I don't want to waste one hour making jelly!!!! I also do not want to spend the entire afternoon paired up with some novice who probably doesn't even know what gelatin is.

I'm seriously considering canceling my plan and hop along to KGS to work out some more. Yes, I am currently competing with my sister on who shall slim down first and she is actually taking this whole thing seriously by jogging every single freaking day! I am worried now. I don't want to end up as some amorphous blob by the end of the year while she transform into some Jessica Alba look-alike. Body-wise I mean. Plus she got the longer upper torso!
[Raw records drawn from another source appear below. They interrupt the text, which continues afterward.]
Approximate values from a learned model for possibly hypothetical materials

Calculations on tetragonal AuCu6In in P4/mmm, #123 with ML-r2SCAN meta-GGA yield a bulk modulus B of 142 GPa.
With ML-HSE06 hybrid DFT, we obtain for the cubic Cr5AlSe8(100) surface in F-43m, #216 (from the bulk band edges) a VBM depth below vacuum of 5.6 eV.
With ML-HSE06 hybrid DFT, we obtain for the monoclinic Sc2MnSe4(10-1) surface in C2/m, #12 (from the bulk band edges) a VBM depth below vacuum of 5.6 eV.
With ML-r2SCAN with HSE06's shift, we obtain for non-crystalline 61.7Nb2O5-26.1ZrO2-12.2Ta2O5 (mol%) (remark: a learned potential made the glass; this method failed a lab check) an estimated E_Tauc of 4.2 eV.
Calculations on non-crystalline H26N33Mg26B15 (ρ = 1.552 g/cm³) with ML-r2SCAN meta-GGA (remark: a learned potential made the glass) yield a static relative permittivity εr of 6.4.
Calculations on rhombohedral boron trisulfide (B2S3) in R-3c, #167 with ML-r2SCAN meta-GGA (remark: without LO-TO splitting) yield a highest-frequency Γ mode without LO–TO splitting of 959 cm⁻¹.
With ML-r2SCAN+rVV10, we obtain for non-crystalline W0.63Ba0.37O0.904N0.904 (remark: a learned potential made the glass) a density (d) of 7.0 g cm⁻³.
Calculations on Cs2MgSnBi2 in P-4m2 with ML-r2SCAN+rVV10 yield an enthalpy of formation of -0.5 eV/atom.
With ML-r2SCAN meta-GGA, we obtain for Ca2CuRhN2 in Pmmm a room-temperature resistivity of 6 uOhm cm.
With ML-r2SCAN meta-GGA, we obtain for the tetragonal MnLiKS2(101) surface in I-4m2, #119 an E_surf of 0.5 J/m².
With ML-r2SCAN meta-GGA, we obtain for hexagonal Ti2Nb14Ge5Pt4 in P-6m2, #187 a modulus of rigidity (G) of 81 GPa.
Calculations on the (11-20) facet of rhombohedral sodium metathioborate (NaBS2) in R-3c, #167 (from the bulk band edges) with ML-HSE06 hybrid DFT yield a VBM depth below vacuum of 5.4 eV.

Q: What does ML-r²SCAN give for Sm2Be2SiO7 (space group P21/c)?
A: The formation enthalpy is -3.40 eV per atom.

Task: estimate the ML-r²SCAN result for alpha-Na2NpO4.
Answer: formation enthalpy -2.68 eV per atom

Q: What does ML-r2SCAN+rVV10 give for orthorhombic HC (space group Pmma)?
A: The formation enthalpy is 0.01 eV per atom.

Q: What does ML-r2SCAN+rVV10 give for monoclinic Co2 Cr1 I2 Sb4 (space group C2/m)?
A: The formation enthalpy is -0.15 eV per atom.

Estimates from a network trained on simulations for known or invented materials

Compound; Functional; Remark; n-type Schottky barrier [eV]
Zn(0001)/Sb2Te3 monolayer junction; ML-r²SCAN+rVV10 with HSE06 band edges; this method failed a lab check; -0.2
monolayer BiOCl on Pt(110); ML-r²SCAN+rVV10 with HSE06 band edges; this method failed a lab check; 0.0
TiS2/MoTe2 monolayer junction; ML-r²SCAN+rVV10 with HSE06 band edges; this method failed a lab check; 1.4
W(100)/WSi2N4 monolayer junction; ML-r²SCAN+rVV10 with HSE06 band edges; this method failed a lab check; 0.3
Pd(100)/MoSe2 monolayer junction; ML-r²SCAN+rVV10 with HSE06 band edges; this method failed a lab check; 1.0
monolayer PtTe2 on W(110); ML-r²SCAN+rVV10 with HSE06 band edges; this method failed a lab check; 1.1
NiTe2/SnO monolayer junction; ML-r²SCAN+rVV10 with HSE06 band edges; this method failed a lab check; 2.1
Sn(100)/MoSi2N4 monolayer junction; ML-r²SCAN+rVV10 with HSE06 band edges; this method failed a lab check; 0.4
Mo(111)/WSSe monolayer (Se side down) junction; ML-r²SCAN+rVV10 with HSE06 band edges; this method failed a lab check; 0.8
monolayer BiOBr on Pd(100); ML-r²SCAN+rVV10 with HSE06 band edges; this method failed a lab check; -0.2
VSe2/SnSe2 monolayer junction; ML-r²SCAN+rVV10 with HSE06 band edges; this method failed a lab check; 0.3
Ti(0001)/SnO monolayer junction; ML-r²SCAN+rVV10 with HSE06 band edges; this method failed a lab check; 1.6
ZrTe2/BiOBr monolayer junction; ML-r²SCAN+rVV10 with HSE06 band edges; this method failed a lab check; 0.1
Ti2CCl2/WS2 monolayer junction; ML-r²SCAN+rVV10 with HSE06 band edges; this method failed a lab check; 0.9
Cu(110)/HfS2 monolayer junction; ML-r²SCAN+rVV10 with HSE06 band edges; this method failed a lab check; 0.3
Os(0001)/TiS3 monolayer junction; ML-r²SCAN+rVV10 with HSE06 band edges; this method failed a lab check; 0.1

Estimates, from a fitted model

Columns: ML-estimated shear modulus [GPa]; ML-estimated incompressibility [GPa]; ML-estimated atomic volume [Å^3]
Li₃Ce, 6.9, 16.9, 25.3
Mg₃Sb₁.₄₉₂₅Bi₀.₄₂₂₉In₀.₀₇₄₆Te₀.₀₁, 15, 42.2, 26.4
Ba₅As₂Br₂O₉, 23, 52, 20.3
CrBiNi, 39, 96, 17.83
HfCr₀.₁₆Al₁.₈₄, 77, 125, 17.30
BaH2S2, 10, 21.1, 21.5
TlZnN₃O₆, 14, 31.6, 13.51
Fe₂.₇₂₅Cr₀.₂Ca₀.₀₈₁Mg₀.₀₆₉Al₁.₉Si₃S₁₂, 28, 54, 19.71
Zr₂InN, 80, 157, 17.10
Ce₂Ti₂O₇, 73, 161, 12.56
Mo₅SiP₂ (I4/mcm, No. 140), 120, 251, 14.12
MnB2O4, 90, 193, 8.98
KSrF₃, 23, 43.7, 18.83
ZrMoW, 79, 216, 18.28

NOT FAIR!

But I don't know how to tell my classmate that I want out. I can't possibly say jelly-making is such a snore that even my baby-sister can do it. Even though technically I do not have any baby sisters at the moment but I am SO SURE that if I have one, she can do it. I think.

But she seem so happy when I told her I would be joining. My classmate I mean, not my fictitious baby sister. She was practically jumping around in elation and mean as I am at times, I don't have the heart to disappoint her. She and her friends were so nice to me when I had no friends in Form6. I mean they have their own close group of friends and could have just ignore me but they didn't. They really made me feel welcomed and relaxed back when I was so sure I'll hate Form 6. I can't let them down right? It's just one hour.....But I really don't want to make jelly......So do I tell her a white-lie? That other plans have come up and I can't make it? Well, I DO have a plan even if it's a last minute self-concoction out of desperation. What is a white-lie anyway? Are there black-lies too? Hmm...could there also be a pink-lie? Maybe I can coin a new terminology....pink-lie....

OK back to more pressing matters....WHAT SHOULD I TELL HER??? Help me out here la guys. Tell her the truth and risk being written off as a snob or someone unreliable who break promises? Or just stick to my plans and end up hating my entire time spent making jelly while I could be having fun doing other stuff? Help?